This architecture is based on systems we've built for infrastructure monitoring (WestConnex tunnel project), energy grid management, and industrial IoT deployments processing 2–5 million events per hour.

Architecture Overview

A production real-time pipeline has four stages:

┌──────────┐    ┌──────────────┐    ┌──────────────┐    ┌──────────────┐
│  Ingest  │───►│   Process    │───►│    Store     │───►│   Serve      │
│          │    │              │    │              │    │              │
│ MQTT     │    │ Stream proc. │    │ Time-series  │    │ WebSocket    │
│ HTTP     │    │ Enrichment   │    │ Object store │    │ REST API     │
│ Kafka    │    │ Alerting     │    │ Cache layer  │    │ Dashboards   │
└──────────┘    └──────────────┘    └──────────────┘    └──────────────┘

Let's walk through each stage with the engineering decisions that matter.

Stage 1: Ingestion

Protocol Selection

Different data sources require different ingestion protocols:

MQTT — low-bandwidth IoT sensors, battery-powered devices. Lightweight, supports QoS levels, handles intermittent connectivity.
HTTP/REST — web applications, third-party APIs, webhook-based integrations. Familiar, well-tooled, but higher overhead per message.
gRPC — high-throughput service-to-service communication. Protobuf serialization is 3–5x more compact than JSON.
Kafka Producer API — when the data source can write directly to your message broker.
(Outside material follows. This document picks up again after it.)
First-principles data

PBEsol gives BaPtC3 (P6/mmm) a ρ_ph(300 K) along the highest-conductivity axis, with SOC of 6.56 μΩ·cm, a maximum-to-minimum directional resistivity ratio including the spin-orbit interaction of 19.27, a phonon contribution to the resistivity at 77 K (Ziman formula, spin-orbit effects included) of 1.70 μΩ·cm, a phonon-limited (1/ρ)(dρ/dT) at T = 300 K (with SOC) of 0.443 % per K, a τ_Drude (300 K, SOC) of 31.8 fs and a plasma frequency (PBEsol+SOC) of 4.01 eV.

Highest throughput, lowest latency.

The Message Broker

Every real-time pipeline needs a message broker between ingestion and processing. It serves three critical purposes:

Decoupling — producers and consumers run independently
Buffering — absorbs traffic spikes without data loss
Replay — if a consumer fails, it can reprocess from a checkpoint

// Kafka topic configuration for sensor data
const topicConfig = {
  name: "sensor-readings",
  partitions: 12, // parallelism for consumers
  replicationFactor: 3, // durability
  config: {
    "retention.ms": 7 * 24 * 60 * 60 * 1000, // 7 days replay window
    "cleanup.policy": "delete",
    "compression.type": "lz4", // 60-70% size reduction
  },
};

Partitioning strategy matters. Partition by sensor ID or device ID so that all readings from the same sensor land in the same partition — this preserves ordering and enables stateful processing.

Backpressure Handling

When the processing layer is slower than the ingestion rate, you need backpressure:

// Rate limiting at the ingestion layer
const rateLimiter = new TokenBucket({
  capacity: 10000, // max burst
  refillRate: 5000, // sustained rate per second
});

async function handleIncoming(event: SensorReading) {
  if (!rateLimiter.tryConsume(1)) {
    // Buffer to disk or reject with retry-after header
    await diskBuffer.write(event);
    return { status: 429, retryAfter: 5 };
  }

  await kafka.produce("sensor-readings", event);
}

Never drop data silently. If you must shed load, log what was dropped, buffer to disk for later processing, or reject with a clear signal to the producer to retry. Silent data loss in monitoring systems is worse than temporary delays.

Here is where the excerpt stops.